As an example, the following assumes a case in which the content indicated by the input information is “What is this?”. In this case, in a case where the allowable time T(u) derived by the derivation unit 22 is shorter than the first response time T(1), the determination unit 23 includes, in the response content, an action AC of issuing an utterance of “Well.” among the actions AC stored in the storage section 50. The execution unit 27 executes the response content that has been determined by the determination unit 23 so that “Well.” is output from the speaker within the allowable time T(u).

In this case, the execution of the response content by the execution unit 27 results in the extension of the allowable time T(u). Thus, the derivation unit 22 re-derives the allowable time T(u). A configuration may be employed in which, in a case where the re-derived allowable time T(u) is shorter than the first response time T(1), the determination unit 23 repeatedly includes the action AC in the response content.
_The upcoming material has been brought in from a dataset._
"Cd", "Te", "Cd", "Zn", "Te", "Zn", "Te", "Te", "Cd", "Te", "Cd", "Zn", "Te", "Zn", "Te", "Te", "Cd", "Te", "Cd", "Zn", "Te", "Zn", "Te", "Te", "Cd", "Te", "Cd", "Ni", "Ni", "Si", "Si", "Si", "Si", "Si", "Ni", "Si", "Si", "Si", "Si", "Si", "Si", "Ni", "Ni", "Ni", "Si", "Si", "Si", "Si", "Si", "Si", "Ni", "Ni", "Ni", "Si", "Si", "Si", "Si", "Si", "Si", "Ni", "Ni", "Ni", "Si", "Si", "Si", "Si", "Si", "Si", "Ni", "Ni", "Ni"], "cartesian_positions_angstrom": [[-6.086, 4.799, -19.27], [-3.072, 0.544, -19.235], [-0.113, 2.628, -19.212], [-3.807, 4.753, -19.176], [-2.378, 2.694, -19.193], [-5.35, 0.593, -19.126], [-6.785, 2.63, -19.144], [-8.336, 4.802, -19.031], [-0.817, 0.476, -19.002], [-3.084, 3.677, -17.274], [-5.349, 3.833, -17.201], [-0.835, 3.587, -17.15], [-6.099, 1.661, -17.194], [-6.701, 5.826, -17.164], [-2.423, 5.891, -17.166], [-8.384, 1.654, -17.082], [-3.817, 1.512, -17.098], [-0.094, 5.788, -17.044], [-4.549, 5.861, -16.208], [-6.708, 2.816, -14.795], [-2.302, 3.203, -14.642], [-8.829, 4.863, -14.513], [-4.597, 4.682, -13.985], [-2.221, 1.428, -12.406], [-6.74, 1.453, -12.297], [-8.931, 6.349, -12.262], [-4.492, 0.058, -12.064], [-2.235, 3.145, -10.151], [-6.708, 3.217, -10.086], [-0.026, 4.895, -10.045], [-4.45, 4.896, -9.921], [-4.465, 0.038, -7.762], [-6.712, 1.477, -7.837], [-8.945, 0.004, -7.817], [-2.23, 1.486, -7.843], [-4.468, 4.912, -5.585], [-6.702, 3.188, -5.585], [-8.936, 4.912, -5.585], [-2.234, 3.188, -5.585], [-4.468, 0.0, -3.351], [-6.702, 1.464, -3.351], [-8.936, 0.0, -3.351], [-2.234, 1.464, -3.351], [-4.468, 4.912, -1.117], [-6.702, 3.188, -1.117], [-8.936, 4.912, -1.117], [-2.234, 3.188, -1.117], [-4.468, 0.0, 1.117], [-6.702, 1.464, 1.117], [-8.936, 0.0, 1.117], [-2.234, 1.464, 1.117], [-4.468, 4.912, 3.351], [-6.702, 3.188, 3.351], [-8.936, 4.912, 3.351], [-2.234, 3.188, 3.351], [-4.468, 0.0, 5.585], [-6.702, 1.464, 5.585], [-8.936, 0.0, 5.585], [-2.234, 1.464, 5.585], [-4.473, 4.846, 7.742], [-6.745, 3.187, 7.83], [-8.932, 4.948, 7.832], [-2.19, 3.187, 7.822], [-4.549, -0.008, 9.871], [-2.269, 1.37, 9.986], [-8.872, 0.068, 10.088], [-6.674, 1.521, 10.114], [-8.804, 4.486, 11.878], [-2.475, 3.11, 12.134], [-4.598, 4.992, 12.11], [-6.278, 2.693, 12.707], [-7.969, 4.204, 14.341], [-4.893, 6.237, 14.361], [-1.294, 4.3, 14.406], [-8.551, 1.935, 14.4], [-7.198, -0.012, 14.426], [-2.615, 6.278, 14.458], [-4.19, 2.048, 14.407], [-1.897, 2.086, 14.536], [-7.15, 3.158, 16.243], [-4.182, 5.216, 16.262], [-5.615, 0.9, 16.266], [-8.579, 5.214, 16.3], [-1.187, 1.024, 16.412], [-2.654, 3.093, 16.416], [-4.893, 3.062, 16.383], [-7.866, 0.993, 16.479], [-1.912, 5.25, 16.521], [-2.632, 6.268, 18.396], [-8.58, 2.035, 18.332], [-5.614, 4.123, 18.278], [-4.184, 2.063, 18.308], [-1.195, 4.199, 18.386], [-7.144, 6.333, 18.339], [-1.919, 2.048, 18.429], [-7.873, 4.188, 18.317], [-4.878, 6.277, 18.295], [-2.645, 3.074, 20.37], [-8.59, 5.212, 20.282], [-5.612, 0.95, 20.257], [-4.184, 5.246, 20.262], [-1.203, 0.999, 20.364], [-7.158, 3.136, 20.276], [-1.919, 5.222, 20.345], [-7.878, 0.987, 20.28], [-4.899, 3.1, 20.268], [-2.642, 6.246, 22.303], [-8.592, 2.021, 22.237], [-5.616, 4.132, 22.25], [-4.192, 2.065, 22.241], [-1.202, 4.178, 22.293], [-7.164, 6.328, 22.245], [-1.927, 2.024, 22.356], [-7.878, 4.176, 22.238], [-4.897, 6.288, 22.2]]}}], "notes_on_the_results": {"notes": ["the search could add or remove atoms at the chemical potentials given, as if from a reservoir, and the interface energy includes what that gained; had the two crystals been their only source, with pure elements left over or the alloy's proportions shifted, the same cells would give 1.21 J/m², or less if those elements reacted in turn"]}, "run_times": ["structure search with the learned potential PET-MAD, 3 runs (115 to 176 atoms): 777 to 1,179 s each on 16 vCPUs (AMD EPYC).", "r²SCAN relaxation in our DFT code, 3 runs (115 to 176 atoms): 92 to 446 s each on 16 vCPUs (AMD EPYC, Intel Xeon).", "r²SCAN single point in our DFT code (176 atoms): 797 s on 16 vCPUs (AMD EPYC).", "r²SCAN single point in our DFT code, 2 runs (115 to 154 atoms): 168 to 170 s each on 16 vCPUs (AMD EPYC)."]}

In this case, the determination unit 23 may be configured to include, in the response content, an action AC that differs from the previously determined action AC. For example, in a case where the previously determined action AC is an action of issuing an utterance of “Well.”, the determination unit 23 includes an action AC of issuing an utterance of see. “, which “Let's differs from the previously determined action AC, in the response content.

As another example, the determination unit 23 includes, in the response content, an action AC of nodding among the actions AC stored in the storage section 50. The execution unit 27 executes the response content that has been determined by the determination unit 23 so that an image in which the digital human DH is nodding is displayed within the allowable time T(u).

With this configuration, the information processing apparatus 2 outputs response content including an action AC within the allowable time T(u) and thus makes it possible to naturally have a conversation with a user without generating any pause that makes the user feel unnatural.

Further, the determination unit 23 may determine response content further with reference to an inference result obtained by the first inference unit 24. In other words, the determination unit 23 may determine the response content in accordance with a feeling related to a user. This configuration may be such that each of the plurality of actions AC stored in the storage section 50 and a feeling related to the user are stored in such a manner as to be associated with each other, and the determination unit 23 selects an action AC which is associated with the inference result obtained by the first inference unit 24.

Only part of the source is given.